It’s Grace

It’s that time of year again when fatigued leaves abandon their career of decking lofty trees with green and let go to dance in the street and scuttle down the sidewalks in front of rushing feet.

It’s that time of the year when faded flowers beseech the sky for one more day of light and color before falling into forgotten glory.

It’s that time of year again when fingers of wind grow strong and cold and clouds batter the sun.

It’s that time of the year when nature sings with a hoarse voice. The natural world is humbled, debased, and degraded as winter approaches to blanket and hide the landscape it sends into oblivion.

This world is temporal.
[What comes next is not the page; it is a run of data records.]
Simulation summary

Calculations on Rb$_2$NiO$_2$ [I4/mmm] with DFT-r2SCAN yield a bulk modulus K of 29 GPa.
With DFT-r2SCAN, we obtain for NiBeAl [Pnma] a bulk modulus K of 155 GPa.
Calculations on ScTaB$_4$ [P6/mmm] with DFT-r2SCAN yield a bulk modulus K of 252 GPa.
With r2SCAN+rVV10, we obtain for TlC$_4$F [P1] a bulk modulus K of 79 GPa.
Calculations on Li$_2$MnO$_3$ [Immm] with DFT-r2SCAN yield a bulk modulus K of 134 GPa.
Calculations on W$_2$CoNiSi$_2$ [P2$_1$/m] with DFT-r2SCAN yield a bulk modulus K of 297 GPa.
With DFT-PBE, we obtain for W$_3$Ru$_4$SnB$_2$ [P4/mbm] a bulk modulus K of 270 GPa.
Calculations on RbUO$_3$Cl [P2$_1$/m] with r2SCAN+rVV10 yield a bulk modulus K of 31 GPa.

HSE06 run on orthorhombic SiS (space group Cmc2₁) finished: calculated band gap = 0.78 eV
HSE06 run on tetragonal Sr₃PbSe₂S₂ (space group P4/mmm) finished: calculated band gap = 1.76 eV
HSE06 run on trigonal In₂Ga₃O₆N (space group P3m1) finished: calculated band gap = 1.90 eV
r²SCAN+rVV10 run on Ge4Re3Te3 (space group Im-3m) finished: calculated band gap = 0.61 eV
HSE06 run on tetragonal K₄(O₂)Cl₂ (space group I4/mmm) finished: calculated band gap = 3.10 eV
HSEsol run on tetragonal Cu₂ZnNiO₄ (space group P4₁22) finished: calculated band gap = 2.76 eV
HSE06 run on orthorhombic Lu₂TiO₅ (space group Cmcm) finished: calculated band gap = 4.81 eV
HSE06 run on Li3YSb2 (space group P-3m1) finished: calculated band gap = 0.15 eV
HSE06 run on monoclinic Li₃LuAt₆ (space group C2/m) finished: calculated band gap = 3.65 eV
HSE06 run on GaAlN2 (space group P3m1) finished: calculated band gap = 4.25 eV
r²SCAN run on Zn2GaAsS2 (space group Cmc21) finished: calculated band gap = 2.16 eV
HSE06 run on trigonal TlBiSe₂ (space group P3̄m1) finished: calculated band gap = 0.40 eV
HSE06 run on tetragonal Nb₅Co₄CuAl₂Ge₃ (space group I4̄m2) finished: calculated band gap = 0.16 eV
r²SCAN+U run on triclinic Cr₃(P₂O₇)₂ (space group P1̄) finished: calculated band gap = 1.17 eV
G0W0 with spin-orbit coupling run on β-NaFeO2-type ZnGeN₂ finished: calculated band gap = 3.45 eV; vs experimental value: band gap = 3.2 eV (powder, diffuse reflectance at room temperature)
r²SCAN run on tetragonal Li₃Ag₅Si₄P₈ (space group I4̄c2) finished: calculated band gap = 0.79 eV
r²SCAN run on orthorhombic NbGe₂ (space group Pnma) finished: calculated band gap = 0.00 eV; vs experimental value: NbGe2 (phase not stated): band gap = 0 eV (metallic, no gap)
DD-r²SCANH run on tetragonal VOF₃ (space group I4₁/a) finished: calculated band gap = 7.75 eV
HSE06 run on Cs3SrSiSe2S2I (space group P21/c) finished: calculated band gap = 3.78 eV
HSE06 run on orthorhombic K₂Pd₃Te₄ (space group Fddd) finished: calculated band gap = 0.95 eV
HSE06 run on cubic Mg₆NiO₈ (space group Fm3̄m) finished: calculated band gap = 3.31 eV
HSE06 run on Ta2O3Cl3 (space group Pmmm) finished: calculated band gap = 1.72 eV
HSE06 run on CaBi2Ta2O9 (space group C2/m) finished: calculated band gap = 3.63 eV
HSE06 run on monoclinic BaLaScZrO₆ (space group P2₁) finished: calculated band gap = 5.48 eV
r²SCAN run on laurite (RuS₂) finished: calculated band gap = 0.88 eV; vs experimental value: band gap = 1.3 eV (indirect)
HSE06 run on KCu2VO4 (space group Pmn21) finished: calculated band gap = 3.17 eV
r²SCAN run on orthorhombic MgIn₅Ga (space group Pbcm) finished: calculated band gap = 0.00 eV
HSE06+D3 run on rhombohedral CdZnTeSe (space group R3m) finished: calculated band gap = 1.72 eV
r²SCAN+rVV10 run on SrHfAs2 (space group R-3m) finished: calculated band gap = 0.00 eV
r²SCAN run on Mg5HgS6 (space group C2/c) finished: calculated band gap = 1.65 eV
HSEsol run on CuNOF4 (space group Cc) finished: calculated band gap = 4.07 eV
HSE06 with spin-orbit coupling run on tetragonal CuTeBr (space group P4₁22) finished: calculated band gap = 1.47 eV; vs experimental value: CuTeBr (I41/amd): optical gap = 1.4 eV (single crystal, 298 K, spectral reflectance)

Computed values

beta1-AlCu$_3$, (110) surface plane, 8.3 Å thick
functional: DFT-LDA
remark: doubtful: it includes the strain energy of another functional's geometry
γ$_{surf}$: 2.0 J/m2

PtIrGeSi (Pmn2$_1$, No. 31), (100) surface plane, 3.6 Å thick
functional: DFT (PBEsol)
γ$_{surf}$: 1.4 J/m2

orthorhombic CuSe$_2$, (010) surface plane, 12.5 Å thick
functional: DFT (PBE)
γ$_{surf}$: 0.1 J/m2

CaCl2 (Fm-3m), (111) surface, 7.6 Å film
functional: revPBE
remark: doubtful: it includes the strain energy of another functional's geometry
γ$_{surf}$: 0.0 J/m2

Formula & Symmetry & Functional & Electron density of states mass [m_e] & Effective density of conduction states at 300 K [per cm³] & Distance to the next conduction band [eV] & Hole mass [m_e] & Hole density of states mass [m_e] & Effective density of valence states at 300 K [per cm³] \\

Nothing humans can do will change the natural cycle of life that God created. “To everything there is a season, a time for every purpose under heaven.” Ecclesiastes 3:1

I met a friend today walking a dog that I hadn’t seen her with before. When we stopped to talk, the dog sat at her feet staring steadfastly into her face with a deep look of love. The dog’s previous owner had died. For weeks the dog had been left alone in an empty house with strangers popping in to give it food and water. Then my friend adopted the collie and gave it what it needed most—love. Grace. The eternal substance of life on earth and in heaven.

There was a time when I was a sexually abused child. There was a time when two abortions were forced on me to protect the identity of the abuser.

There was a time when I used profanity. There was a time when I was mean and ugly to my siblings.

There was a time when I drank alcohol. There was a time I hung out in beer halls, got drunk, and drove home.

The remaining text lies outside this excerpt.